Give again, word for word, every line below from the one that has "First-principles data" through the one that has "A: The V/N is 8.8 Å^3/atom.", both included, and no others.

Collection entries
★ ★ ★ ★ ★
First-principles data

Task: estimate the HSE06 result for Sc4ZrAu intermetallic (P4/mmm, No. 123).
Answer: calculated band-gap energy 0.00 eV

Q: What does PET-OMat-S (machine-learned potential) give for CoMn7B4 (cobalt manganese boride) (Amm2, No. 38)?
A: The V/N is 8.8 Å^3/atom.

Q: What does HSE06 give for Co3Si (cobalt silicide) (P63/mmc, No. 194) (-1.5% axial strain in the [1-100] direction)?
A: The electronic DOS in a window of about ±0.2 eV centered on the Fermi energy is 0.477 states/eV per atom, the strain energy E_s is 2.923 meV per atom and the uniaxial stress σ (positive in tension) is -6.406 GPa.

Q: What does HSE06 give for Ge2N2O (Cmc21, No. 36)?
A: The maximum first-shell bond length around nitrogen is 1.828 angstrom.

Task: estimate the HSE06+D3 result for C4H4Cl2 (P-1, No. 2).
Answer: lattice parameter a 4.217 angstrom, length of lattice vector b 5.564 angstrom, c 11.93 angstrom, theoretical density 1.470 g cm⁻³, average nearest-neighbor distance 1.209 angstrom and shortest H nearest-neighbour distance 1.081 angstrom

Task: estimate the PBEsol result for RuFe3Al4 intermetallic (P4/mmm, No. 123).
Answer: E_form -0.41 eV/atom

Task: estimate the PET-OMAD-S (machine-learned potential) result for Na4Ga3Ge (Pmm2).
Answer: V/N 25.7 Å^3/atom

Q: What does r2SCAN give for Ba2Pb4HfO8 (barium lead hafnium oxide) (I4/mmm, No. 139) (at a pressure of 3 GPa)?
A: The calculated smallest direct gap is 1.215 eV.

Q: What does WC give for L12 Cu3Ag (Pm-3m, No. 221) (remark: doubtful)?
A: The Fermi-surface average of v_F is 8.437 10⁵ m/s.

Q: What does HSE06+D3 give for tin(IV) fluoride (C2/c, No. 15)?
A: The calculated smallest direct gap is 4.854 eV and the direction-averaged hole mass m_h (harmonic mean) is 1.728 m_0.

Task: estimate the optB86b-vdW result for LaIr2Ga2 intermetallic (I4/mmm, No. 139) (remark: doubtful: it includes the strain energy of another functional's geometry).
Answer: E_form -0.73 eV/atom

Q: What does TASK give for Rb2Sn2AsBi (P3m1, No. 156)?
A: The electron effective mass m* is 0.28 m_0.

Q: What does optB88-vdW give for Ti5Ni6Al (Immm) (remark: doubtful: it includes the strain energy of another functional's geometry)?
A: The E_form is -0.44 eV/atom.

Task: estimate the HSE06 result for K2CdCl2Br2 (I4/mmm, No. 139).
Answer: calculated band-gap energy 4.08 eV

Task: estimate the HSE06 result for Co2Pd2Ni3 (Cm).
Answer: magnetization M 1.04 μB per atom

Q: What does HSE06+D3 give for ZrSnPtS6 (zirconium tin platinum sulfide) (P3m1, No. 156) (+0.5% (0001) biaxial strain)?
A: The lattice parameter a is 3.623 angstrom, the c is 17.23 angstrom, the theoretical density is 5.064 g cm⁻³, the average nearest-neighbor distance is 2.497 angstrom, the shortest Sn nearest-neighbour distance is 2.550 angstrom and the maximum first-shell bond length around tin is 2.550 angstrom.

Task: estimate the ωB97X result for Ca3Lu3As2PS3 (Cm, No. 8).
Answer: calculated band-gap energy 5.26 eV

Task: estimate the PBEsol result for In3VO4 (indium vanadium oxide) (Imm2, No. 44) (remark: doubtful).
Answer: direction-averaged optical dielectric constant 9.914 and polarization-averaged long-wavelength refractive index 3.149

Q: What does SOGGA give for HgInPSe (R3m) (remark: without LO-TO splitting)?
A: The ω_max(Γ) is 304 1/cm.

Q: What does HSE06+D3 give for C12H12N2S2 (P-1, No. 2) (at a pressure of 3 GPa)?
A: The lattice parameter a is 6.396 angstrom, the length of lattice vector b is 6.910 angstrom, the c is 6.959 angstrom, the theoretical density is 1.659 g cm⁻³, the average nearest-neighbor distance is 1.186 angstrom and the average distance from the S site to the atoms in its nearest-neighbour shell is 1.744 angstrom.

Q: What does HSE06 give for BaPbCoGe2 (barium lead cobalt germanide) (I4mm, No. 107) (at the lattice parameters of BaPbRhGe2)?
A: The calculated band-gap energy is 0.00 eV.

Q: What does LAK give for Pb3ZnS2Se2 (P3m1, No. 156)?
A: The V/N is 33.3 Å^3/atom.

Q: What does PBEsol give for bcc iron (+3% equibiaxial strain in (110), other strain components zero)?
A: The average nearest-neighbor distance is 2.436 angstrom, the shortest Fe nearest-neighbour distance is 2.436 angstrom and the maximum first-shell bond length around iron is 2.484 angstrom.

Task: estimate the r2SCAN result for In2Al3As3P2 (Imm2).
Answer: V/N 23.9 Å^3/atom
★ ★ ★ ★ ★
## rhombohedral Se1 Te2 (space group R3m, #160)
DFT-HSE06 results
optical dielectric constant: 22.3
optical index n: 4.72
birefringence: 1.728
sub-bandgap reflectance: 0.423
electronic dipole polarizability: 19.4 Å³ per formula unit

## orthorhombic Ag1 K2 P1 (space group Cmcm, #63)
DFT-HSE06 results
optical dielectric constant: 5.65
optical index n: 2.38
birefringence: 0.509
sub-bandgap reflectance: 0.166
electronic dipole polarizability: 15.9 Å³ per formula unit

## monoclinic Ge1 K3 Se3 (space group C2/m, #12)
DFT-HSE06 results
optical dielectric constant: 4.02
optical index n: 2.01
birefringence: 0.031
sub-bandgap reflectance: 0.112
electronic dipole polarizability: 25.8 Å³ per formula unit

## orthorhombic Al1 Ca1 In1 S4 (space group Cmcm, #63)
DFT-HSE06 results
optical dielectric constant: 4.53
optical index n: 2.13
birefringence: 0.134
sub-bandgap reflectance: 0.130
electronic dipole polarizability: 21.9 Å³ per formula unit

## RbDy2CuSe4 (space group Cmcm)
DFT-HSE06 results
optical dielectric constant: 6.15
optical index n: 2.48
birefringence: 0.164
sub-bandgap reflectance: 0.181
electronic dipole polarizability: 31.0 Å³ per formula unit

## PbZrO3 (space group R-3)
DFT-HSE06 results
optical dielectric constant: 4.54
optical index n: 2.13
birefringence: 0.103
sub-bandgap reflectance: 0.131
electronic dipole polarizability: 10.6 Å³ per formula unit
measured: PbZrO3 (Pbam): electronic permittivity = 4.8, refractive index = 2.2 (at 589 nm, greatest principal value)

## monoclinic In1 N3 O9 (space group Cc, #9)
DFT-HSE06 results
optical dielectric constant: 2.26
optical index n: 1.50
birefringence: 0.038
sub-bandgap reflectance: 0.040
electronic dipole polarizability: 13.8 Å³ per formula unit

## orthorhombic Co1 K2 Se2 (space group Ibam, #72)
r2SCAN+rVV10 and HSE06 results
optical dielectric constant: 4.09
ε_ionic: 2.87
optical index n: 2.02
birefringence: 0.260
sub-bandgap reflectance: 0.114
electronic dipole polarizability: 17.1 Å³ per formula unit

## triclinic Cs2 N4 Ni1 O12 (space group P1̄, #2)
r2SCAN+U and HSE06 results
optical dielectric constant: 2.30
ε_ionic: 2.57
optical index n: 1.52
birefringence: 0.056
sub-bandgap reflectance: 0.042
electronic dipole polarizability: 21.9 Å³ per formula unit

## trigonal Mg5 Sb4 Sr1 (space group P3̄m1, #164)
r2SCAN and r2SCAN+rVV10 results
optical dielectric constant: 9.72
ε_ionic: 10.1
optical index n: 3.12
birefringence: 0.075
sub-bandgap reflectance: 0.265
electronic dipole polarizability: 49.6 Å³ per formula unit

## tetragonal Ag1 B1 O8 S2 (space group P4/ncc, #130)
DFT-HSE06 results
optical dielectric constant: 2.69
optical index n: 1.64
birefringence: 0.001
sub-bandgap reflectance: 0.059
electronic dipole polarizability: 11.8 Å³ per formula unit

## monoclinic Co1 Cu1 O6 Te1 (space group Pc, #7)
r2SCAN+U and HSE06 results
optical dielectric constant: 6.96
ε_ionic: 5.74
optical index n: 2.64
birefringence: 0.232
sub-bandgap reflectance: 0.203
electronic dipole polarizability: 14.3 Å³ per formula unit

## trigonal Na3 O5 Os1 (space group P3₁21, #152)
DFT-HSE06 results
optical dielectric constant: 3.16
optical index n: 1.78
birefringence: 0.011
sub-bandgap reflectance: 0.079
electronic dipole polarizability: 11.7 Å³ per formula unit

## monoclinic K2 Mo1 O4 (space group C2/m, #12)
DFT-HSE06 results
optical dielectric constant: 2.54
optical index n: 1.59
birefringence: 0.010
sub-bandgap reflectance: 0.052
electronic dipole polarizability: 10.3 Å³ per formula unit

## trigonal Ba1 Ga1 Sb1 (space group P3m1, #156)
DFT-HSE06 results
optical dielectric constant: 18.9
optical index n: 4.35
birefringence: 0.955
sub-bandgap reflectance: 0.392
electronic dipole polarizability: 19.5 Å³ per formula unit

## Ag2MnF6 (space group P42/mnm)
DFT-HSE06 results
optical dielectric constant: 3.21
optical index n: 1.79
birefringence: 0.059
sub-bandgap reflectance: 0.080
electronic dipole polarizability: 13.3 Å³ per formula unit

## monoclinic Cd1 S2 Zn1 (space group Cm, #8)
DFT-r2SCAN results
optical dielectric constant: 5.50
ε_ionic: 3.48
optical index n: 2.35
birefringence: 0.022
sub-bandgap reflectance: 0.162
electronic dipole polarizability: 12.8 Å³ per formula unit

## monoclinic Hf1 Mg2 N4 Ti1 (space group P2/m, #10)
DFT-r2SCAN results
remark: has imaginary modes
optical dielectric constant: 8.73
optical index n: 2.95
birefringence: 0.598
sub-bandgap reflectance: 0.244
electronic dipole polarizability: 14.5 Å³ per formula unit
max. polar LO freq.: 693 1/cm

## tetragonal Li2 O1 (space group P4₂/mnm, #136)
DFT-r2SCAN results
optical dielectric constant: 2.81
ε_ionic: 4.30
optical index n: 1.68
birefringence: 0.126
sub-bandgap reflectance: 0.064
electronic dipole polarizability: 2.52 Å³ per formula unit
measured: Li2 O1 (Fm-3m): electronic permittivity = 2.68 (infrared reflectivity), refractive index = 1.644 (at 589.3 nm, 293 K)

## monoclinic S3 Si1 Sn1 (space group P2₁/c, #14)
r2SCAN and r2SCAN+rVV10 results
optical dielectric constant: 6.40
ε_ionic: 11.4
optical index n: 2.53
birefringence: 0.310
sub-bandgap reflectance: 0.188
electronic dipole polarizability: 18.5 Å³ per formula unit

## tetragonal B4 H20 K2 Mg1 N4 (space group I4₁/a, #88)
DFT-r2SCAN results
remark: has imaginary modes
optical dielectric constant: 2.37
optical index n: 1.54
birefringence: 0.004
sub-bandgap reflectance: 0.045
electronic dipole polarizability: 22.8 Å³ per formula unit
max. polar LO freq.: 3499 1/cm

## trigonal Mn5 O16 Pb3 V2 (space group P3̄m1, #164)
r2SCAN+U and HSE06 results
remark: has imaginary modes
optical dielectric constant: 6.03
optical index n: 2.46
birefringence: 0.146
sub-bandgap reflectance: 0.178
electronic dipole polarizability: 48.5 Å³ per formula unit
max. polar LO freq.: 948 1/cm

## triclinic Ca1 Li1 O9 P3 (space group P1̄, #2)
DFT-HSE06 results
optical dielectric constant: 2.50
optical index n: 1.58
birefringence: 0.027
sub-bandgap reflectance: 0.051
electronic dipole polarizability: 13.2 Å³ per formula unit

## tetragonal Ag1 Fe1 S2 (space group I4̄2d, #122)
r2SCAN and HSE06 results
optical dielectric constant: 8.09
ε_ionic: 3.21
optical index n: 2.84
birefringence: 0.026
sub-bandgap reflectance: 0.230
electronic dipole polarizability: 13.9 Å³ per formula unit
★ ★ ★ ★ ★
Task answer —
First-principles data

Task: estimate the HSE06 result for Sc4ZrAu intermetallic (P4/mmm, No. 123).
Answer: calculated band-gap energy 0.00 eV

Q: What does PET-OMat-S (machine-learned potential) give for CoMn7B4 (cobalt manganese boride) (Amm2, No. 38)?
A: The V/N is 8.8 Å^3/atom.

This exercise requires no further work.